===== Selected excerpt
That really is a great point. smile.gif Looking at the rocks around Opportunity now, we have seen several apparently different rock types that all seem to have spherules in them. That would fit nicely with your hypothesis. I hope we have more than one MI target around here.

QUOTE (ngunn @ Sep 9 2012, 04:06 PM) *
That was three days ago. So are we still missing the R5s? I thought we'd have this nailed by now.
Yeah, so did I. For some reason all of the sol 3063 Milnet images are apparently stuck somewhere in the pipeline, and to make matters worse, all of the subsequent image sets do not include the R5 filter. Instead of running an "Rall" sequence (meaning R1-2-3-4-5-6-7), recent sets have been R1-2-4-6-7. I just noticed that we should get a full right filter set on sol 3067 (pancam_Kirkwood_PreRatBrush_L234567Rall). I think that will be an important set to keep an eye on.
==========
● **Exercise goal**: In the forum post about Opportunity above, on which sol should a full right filter set be taken?
===== Data for analysis
Y5BiTe5(0 0 1) slab [C2/m, No. 12], outermost layer half a plane of Te, subsurface YTe
functional: r2SCAN+rVV10
work function: 3.86 eV

CaCu5-type YCo5(0001) slab, outermost layer YCo2, subsurface 3 Co
functional: DFT-r2SCAN
work function: 3.78 eV

La3Os2O10(0 0 1) slab [C2/m, No. 12], outermost layer Os, subsurface 2 O, O, O, 2 La, O, O, 2 O, Os and O
functional: DFT-r2SCAN
work function: 6.19 eV

YZn12(1 0 1) slab [I4/mmm, No. 139], outermost layer half a plane of Zn, subsurface YZn4
functional: DFT-r2SCAN
work function: 4.03 eV

Sc5Ir4Si10(1 0 0) slab [P4/mbm, No. 127], outermost layer Si, subsurface Ir and ScSi2
functional: DFT-r2SCAN
work function: 4.68 eV

Y2Pd2In [P4/mbm], (100) surface, ending in In over Pd
functional: DFT-r2SCAN
work function: 4.12 eV

Y4PTe3(2 0 1) slab [Cmmm, No. 65], outermost layer Y, subsurface Y2PTe3
functional: r2SCAN+rVV10
work function: 3.00 eV

SrIrIn5(1 0 1) slab [P4/mmm, No. 123], outermost layer Sr, subsurface In
functional: DFT-r2SCAN
work function: 2.52 eV

Hf2Co12P7(10-10) slab [P-6, No. 174], outermost layer Co, subsurface P and Hf
functional: DFT-r2SCAN
work function: 4.31 eV

LaMnCoSi2(1 0 3) slab [I-4m2, No. 119], outermost layer half a plane of Mn, subsurface Si
functional: DFT-r2SCAN
work function: 3.51 eV

Au2NbVS4(0001) slab [P-6m2, No. 187], outermost layer Au, subsurface S and Nb
functional: DFT-r2SCAN
work function: 5.70 eV

Mg2TiIr5B2(2 1 0) slab [P4/mbm, No. 127], outermost layer Mg, subsurface Ir2B2
functional: DFT-r2SCAN
work function: 4.23 eV

La5Sb3Br(10-10) slab [P63/mcm, No. 193], outermost layer LaSbBr, subsurface La
functional: r2SCAN+rVV10
work function: 2.91 eV

LaFe2Al8(1 1 0) slab [Pbam, No. 55], outermost layer 2 Al (out of 3 Al), subsurface Al
functional: DFT-r2SCAN
work function: 3.94 eV

Nb2CrB2(1 1 0) slab [P4/mbm, No. 127], outermost layer half a plane of Nb, subsurface B
functional: DFT-r2SCAN
work function: 3.46 eV

Sc2InSe(0001) slab [P63/mmc, No. 194], outermost layer Sc, subsurface Se
functional: DFT-r2SCAN
work function: 3.85 eV

Ba2GaSn3(1 0 0) slab [Cm, No. 8], outermost layer Ba, subsurface Sn
functional: DFT-r2SCAN
work function: 1.58 eV

Al8Ge [I4/mmm], (100) surface, ending in half a plane of Al2Ge over 3 Al
functional: DFT-r2SCAN
work function: 4.23 eV

La3Ni(0 0 1) slab [Pnma, No. 62], outermost layer Ni, subsurface La
functional: DFT-r2SCAN
work function: 2.94 eV

Zr5GaSn3(0001) slab [P63/mcm, No. 193], outermost layer ZrGa (out of Zr2Ga), subsurface Zr3Sn3
functional: DFT-r2SCAN
work function: 3.59 eV

Bi2Ge3Te6(01-18) slab [R3m, No. 160], outermost layer Ge, subsurface Te
functional: r2SCAN+rVV10
work function: 4.59 eV

Hf2TiIr2In3(0 3 1) slab [Amm2, No. 38], outermost layer half a plane of In, subsurface In
functional: DFT-r2SCAN
work function: 4.06 eV

La2W2Si2C(1 0 0) slab [C2/m, No. 12], outermost layer La, subsurface C
functional: DFT-r2SCAN
work function: 2.08 eV

ordered Zr0.75Ti0.25Zn2(10-11) slab [R3m, No. 160], outermost layer Zn, subsurface Zr, 3 Zn, Zr, Zn and Ti
functional: DFT-r2SCAN
work function: 4.10 eV

TaRu3(1 1 0) slab [Pm-3m, No. 221], outermost layer TaRu, subsurface 2 Ru
functional: DFT-r2SCAN
work function: 4.27 eV

HfTaCr4(1 1 0) slab [F-43m, No. 216], outermost layer 2 Cr, subsurface HfTaCr2
functional: DFT-r2SCAN
work function: 4.04 eV

Zr2Cu2Si2AsP [P4mm], (100) surface, ending in ZrCuSiAs over ZrCuSiP
functional: DFT-r2SCAN
work function: 4.53 eV

ThRhSn(0001) slab [P-62m, No. 189], outermost layer Th3Rh, subsurface Rh2Sn3
functional: DFT-r2SCAN
work function: 3.32 eV

Zr2Cu(0 0 1) slab [I4/mmm, No. 139], outermost layer Zr, subsurface Cu
functional: DFT-r2SCAN
work function: 3.85 eV

Nb3SiC [Cmcm], (100) surface, ending in Nb3SiC over Nb3SiC
functional: DFT-r2SCAN
work function: 3.64 eV

Zr9Mo4B(10-10) slab [P63/mmc, No. 194], outermost layer half a plane of Zr, subsurface B
functional: DFT-r2SCAN
work function: 3.63 eV

cubic NpPd3(1 1 1) slab, outermost layer NpPd3, subsurface NpPd3
functional: DFT-r2SCAN
work function: 3.83 eV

Simulation summary

r2SCAN+rVV10 run on LaCuOSe(101) (P4/nmm) on BN(100) (F-43m) finished: W_sep = 1.52 J/m^2, smallest cross-interface atomic separation = 1.39 angstrom, dipole potential step across the interface = -2.61 eV
r2SCAN+rVV10 run on MgPSe3(0001) (R-3) on Bi2O2Se(112) (I4/mmm) finished: W_sep = 0.32 J/m^2, smallest cross-interface atomic separation = 3.23 angstrom, dipole potential step across the interface = -0.07 eV
r2SCAN+rVV10 run on VSi-terminated V3Si(001)–Cu(001) interface finished: W_sep = 3.57 J/m^2, adhesion energy Wad (capped at twice the metal's surface energy) = 3.57 J/m^2, contact angle θ = 40 degrees, interface spacing = 1.97 angstrom
r2SCAN+rVV10 run on TaC(100) (Fm-3m) on VH2(110) (Fm-3m) finished: W_sep = 2.35 J/m^2, smallest cross-interface atomic separation = 2.03 angstrom, contact potential difference Φ(film) − Φ(substrate) = -0.26 eV
r2SCAN+rVV10 run on AlGa3N4(010) (Cm) [wurtzite (11-20)] on SiGe(110) (F-43m) finished: W_sep = 2.14 J/m^2, smallest cross-interface atomic separation = 1.80 angstrom, dipole potential step across the interface = -0.69 eV
r2SCAN+rVV10 run on CoAl(110) on YSi(010) (CrB structure) finished: W_sep = 2.42 J/m^2, adhesion energy Wad (capped at twice the metal's surface energy) = 2.42 J/m^2, contact angle θ = 96 degrees, interface spacing = 2.36 angstrom
r2SCAN+rVV10 run on F-43m AlP(110) on Fm-3m K2PtCl6(110) finished: W_sep = 0.58 J/m^2, smallest cross-interface atomic separation = 2.10 angstrom, dipole potential step across the interface = -0.67 eV
r2SCAN+rVV10 run on Al(110) (Fm-3m) on PbZrO3(001) (Pbam) (remark: this method failed a lab check: work of separation) finished: W_sep = 1.38 J/m^2
r2SCAN+rVV10 run on RuB2(210)–Ru(0001) interface (remark: this method failed its lab check) finished: W_sep = 4.31 J/m^2, adhesion energy Wad (capped at twice the metal's surface energy) = 4.31 J/m^2, contact angle θ = 71 degrees
r2SCAN+rVV10 run on Cmcm MgTi2O5(110) on Pnna GeAsSe(001) finished: W_sep = 0.38 J/m^2, smallest cross-interface atomic separation = 2.89 angstrom, dipole potential step across the interface = 0.18 eV
r2SCAN+rVV10 run on Pmn21 WTe2(001) on P63/mmc Tm(0001) finished: W_sep = 2.13 J/m^2, smallest cross-interface atomic separation = 2.94 angstrom, contact potential difference Φ(film) − Φ(substrate) = 1.30 eV
r2SCAN+rVV10 run on TiSi2(021) (Cmcm) on SrAl4O7(110) (C2/c) (remark: this method failed a lab check: work of separation) finished: W_sep = 1.38 J/m^2
r2SCAN+rVV10 run on R-3 CaSnO3(10-14) on Pna21 BiInO3(100) finished: W_sep = 2.00 J/m^2, smallest cross-interface atomic separation = 2.09 angstrom, dipole potential step across the interface = -0.62 eV
r2SCAN+rVV10 run on NbFeSb(110) (F-43m) on ZnSe(110) (F-43m) finished: W_sep = 1.92 J/m^2, smallest cross-interface atomic separation = 2.41 angstrom, dipole potential step across the interface = 0.34 eV
r2SCAN+rVV10 run on Fd-3m MgCu2(110) on R-3m NaHF2(01-12) (remark: this method failed a lab check: work of separation) finished: W_sep = 0.47 J/m^2
r2SCAN+rVV10 run on HfSiO4(110) (I41/amd) on Na4OI2(001) (I4/mmm) finished: W_sep = 0.34 J/m^2, smallest cross-interface atomic separation = 2.46 angstrom, dipole potential step across the interface = 0.42 eV
r2SCAN+rVV10 run on Nb2Se(001) (C2/m) on InSe(0001) (P-6m2) (remark: this method failed a lab check: work of separation) finished: W_sep = 0.44 J/m^2
r2SCAN+rVV10 run on P213 PtAl(100) on P4/mmm NbRu(110) finished: W_sep = 3.70 J/m^2, smallest cross-interface atomic separation = 2.47 angstrom, contact potential difference Φ(film) − Φ(substrate) = 0.03 eV
r2SCAN+rVV10 run on Bi4Se3(0001) (R-3m) on VH2(111) (Fm-3m) finished: W_sep = 0.60 J/m^2, smallest cross-interface atomic separation = 2.59 angstrom, contact potential difference Φ(film) − Φ(substrate) = 0.08 eV
r2SCAN+rVV10 run on Ti-terminated Ti5Si3(0001)–Cr(110) interface finished: W_sep = 2.75 J/m^2, adhesion energy Wad (capped at twice the metal's surface energy) = 2.75 J/m^2, contact angle θ = 97 degrees, interface spacing = 1.04 angstrom
r2SCAN+rVV10 run on NbSi2(11−21)–In(101) interface finished: W_sep = 1.79 J/m^2, adhesion energy Wad (capped at twice the metal's surface energy) = 1.03 J/m^2, contact angle θ = 0 degrees, interface spacing = 2.14 angstrom
r2SCAN+rVV10 run on Ba4Ta2O9(10-10) (P63/m) on InOF(101) (Fddd) finished: W_sep = 0.82 J/m^2, smallest cross-interface atomic separation = 2.06 angstrom, dipole potential step across the interface = -1.51 eV
r2SCAN+rVV10 run on Al(111) on Mo2N(100) (anti-anatase structure) (remark: this method failed its lab check) finished: W_sep = 2.66 J/m^2, adhesion energy Wad (capped at twice the metal's surface energy) = 2.06 J/m^2, contact angle θ = 0 degrees
r2SCAN+rVV10 run on Bi2O2Se(103) (I4/mmm) on SiS2(110) (Ibam) finished: W_sep = 0.21 J/m^2, smallest cross-interface atomic separation = 2.77 angstrom, dipole potential step across the interface = 0.17 eV
r2SCAN+rVV10 run on Nb(100) (Im-3m) on ZrN(100) (Fm-3m) finished: W_sep = 4.57 J/m^2, smallest cross-interface atomic separation = 2.19 angstrom, contact potential difference Φ(film) − Φ(substrate) = 1.63 eV
r2SCAN+rVV10 run on Nb3B2(100) (P4/mbm) on InGaO3(10-10) (P63/mmc) (remark: this method failed a lab check: work of separation) finished: W_sep = 2.76 J/m^2
r2SCAN+rVV10 run on I41/amd YSi2(103) on Pcca BiGaO3(001) (remark: this method failed a lab check: work of separation) finished: W_sep = 1.01 J/m^2
r2SCAN+rVV10 run on VB(101)–TiN(001) interface finished: W_sep = 3.31 J/m^2, adhesion energy Wad (capped at twice the metal's surface energy) = 3.31 J/m^2, interface spacing = 2.05 angstrom
r2SCAN+rVV10 run on BiNbO4(110) (Pnna) on AlTaO4(010) (Pbcn) finished: W_sep = 1.74 J/m^2, smallest cross-interface atomic separation = 1.78 angstrom, dipole potential step across the interface = 0.04 eV
r2SCAN+rVV10 run on LiYF4(112)–NiAl(110) interface (remark: this method failed a lab check: a work of adhesion's change between two substrates) finished: W_sep = 0.48 J/m^2, adhesion energy Wad (capped at twice the metal's surface energy) = 0.48 J/m^2, contact angle θ = 140 degrees
r2SCAN+rVV10 run on Pbam Ti9Se2(010) on Pnnm PtO2(100) (remark: this method failed a lab check: work of separation) finished: W_sep = 4.95 J/m^2
r2SCAN+rVV10 run on MgAl2O4(111) (Fd-3m) on MgGeN2(010) (Pna21) finished: W_sep = 2.31 J/m^2, smallest cross-interface atomic separation = 1.83 angstrom, dipole potential step across the interface = -0.92 eV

[HSEsol] L12 Ru3Nb, substitutional Al impurity at the Nb site, 1 out of 8: DOS near EF (about ±0.4 eV) = 0.815 states/eV per atom
[v2-sregTM] monoclinic Cd4HgO5 (cadmium mercury oxide) (C2/m, no. 12), substitutional N impurity at the O site (next to 6 Cd), 1 out of 15: DOS near EF (about ±0.4 eV) = 0.317 states/eV per atom
[AM05] La2Ni3AuAs4 (P-4m2): DOS near EF (about ±0.4 eV) = 0.462 states/eV per atom
[PBEsol] alpha-SnO, substitutional Lu impurity at the Sn site, 1 out of 16: DOS near EF (about ±0.4 eV) = 0.113 states/eV per atom
[HSEsol] trigonal Zr2Ni12Si7 (zirconium nickel silicide) (P-3, no. 147), substitutional Ge impurity at the Si site (6-fold site), 1 out of 14: DOS near EF (about ±0.4 eV) = 0.337 states/eV per atom
[PBEsol] ThCo9Si2 (I41/amd): DOS near EF (about ±0.4 eV) = 1.246 states/eV per atom, spin polarisation of the electronic states near the Fermi level = -36.20 %, maximum local spin moment = 0.977 μB
[HISS] monoclinic Sc6Sb5Se (C2/m, no. 12), neutral Sc-site vacancy (site 1 of 2), periodic cell with 36 atoms: DOS near EF (about ±0.4 eV) = 0.114 states/eV per atom
[r2SCAN] orthorhombic In3AsS2 (Immm, no. 71), neutral H interstitial, periodic cell with 30 atoms: DOS near EF (about ±0.4 eV) = 0.239 states/eV per atom
[r2SCAN] orthorhombic Zr2ZnO (zirconium zinc oxide) (Cmcm, no. 63): DOS near EF (about ±0.4 eV) = 0.482 states/eV per atom, G_VRH = 73.61 GPa, Hill Young's modulus EH = 189.4 GPa, Poisson's ratio (Hill) = 0.287, polycrystalline longitudinal sound velocity = 5.884 km s⁻¹, vt (polycrystal) = 3.218 km s⁻¹
[PBEsol] tetragonal intermetallic ScNb8 (I4/mmm, no. 139): DOS near EF (about ±0.4 eV) = 1.351 states/eV per atom
[PBEsol] Ba2Mg2Ga (P-1), Cd substituting for Ga, 1 in 6: DOS near EF (about ±0.4 eV) = 0.741 states/eV per atom
[PBEsol] cubic intermetallic TiRh3 (Pm-3m, no. 221), substitutional Sr impurity at the Rh site, 1 out of 24: DOS near EF (about ±0.4 eV) = 0.836 states/eV per atom
[r2SCAN+D3(BJ)-ATM] trigonal TaHf2Se3Te3 (P3m1, no. 156), neutral Se-site vacancy (site 2 of 3), periodic cell with 36 atoms: DOS near EF (about ±0.4 eV) = 0.432 states/eV per atom
[PBEsol] cubic W (Pm-3n, no. 223), substitutional Fe atom (12-fold site), 1 out of 32: DOS near EF (about ±0.4 eV) = 0.496 states/eV per atom, spin polarisation of the electronic states near the Fermi level = 1.15 %, net spin magnetisation per cell = 1.677 μB, maximum local spin moment = 1.560 μB
[vdW-DF-cx] trigonal intermetallic CoNiCu2 (P3m1, no. 156), substitutional Ga impurity at the Ni site (next to 3 Co, 3 Cu and 6 Ni), Ga doping level: 12.5%: DOS near EF (about ±0.4 eV) = 0.765 states/eV per atom, spin polarisation of the electronic states near the Fermi level = -25.40 %, net spin magnetisation per cell = 13.02 μB, maximum local spin moment = 1.614 μB
[GAM] Fe2Co3Ge (P-3m1), neutral Co-on-Fe antisite, 36-atom cell (remark: doubtful): DOS near EF (about ±0.4 eV) = 0.591 states/eV per atom, spin polarisation of the electronic states near the Fermi level = -50.92 %
[r2SCAN] tetragonal intermetallic YPt2Pd (P4/mmm, no. 123), neutral Y-site vacancy, periodic cell with 32 atoms: DOS near EF (about ±0.4 eV) = 0.766 states/eV per atom
[LDA] tetragonal Ca4GeP (P4/mmm, no. 123), substitutional Cd impurity at the Ca site, 1 out of 16: DOS near EF (about ±0.4 eV) = 0.443 states/eV per atom
[r2SCAN+SOC] Ni2AuIn2 (P3m1), Pt substituting for Au (6-fold site), 1 in 6: DOS near EF (about ±0.4 eV) = 0.553 states/eV per atom
[PBEsol] tetragonal Zn3GeSb4 (I-42m, no. 121), neutral antisite Sb on the Zn sublattice (site 1 of 2), periodic cell with 32 atoms: DOS near EF (about ±0.4 eV) = 0.367 states/eV per atom
[HSE06] Zr2CuP (Amm2): DOS near EF (about ±0.4 eV) = 0.449 states/eV per atom
[vdW-DF3-opt1] Ti2Hf2MoC5 (R-3m): DOS near EF (about ±0.4 eV) = 0.253 states/eV per atom
[PBEsol] tetragonal AuAgRh2Ba4N2 (I4/mmm, no. 139): DOS near EF (about ±0.4 eV) = 0.392 states/eV per atom, G_VRH = 29.99 GPa, Hill Young's modulus EH = 78.11 GPa, ω_max(Γ) of the simulation cell = 787.5 cm⁻¹, enthalpy of mixing ΔH_mix from the P4/mmm end members Ba2RhAgN and Ba2RhAuN = -0.279 meV atom⁻¹, Poisson's ratio (Hill) = 0.302
[HSEsol] rocksalt ZrN (Fm-3m, no. 225): DOS near EF (about ±0.4 eV) = 0.268 states/eV per atom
==========
● **Answer to the problem**: Sol 3067.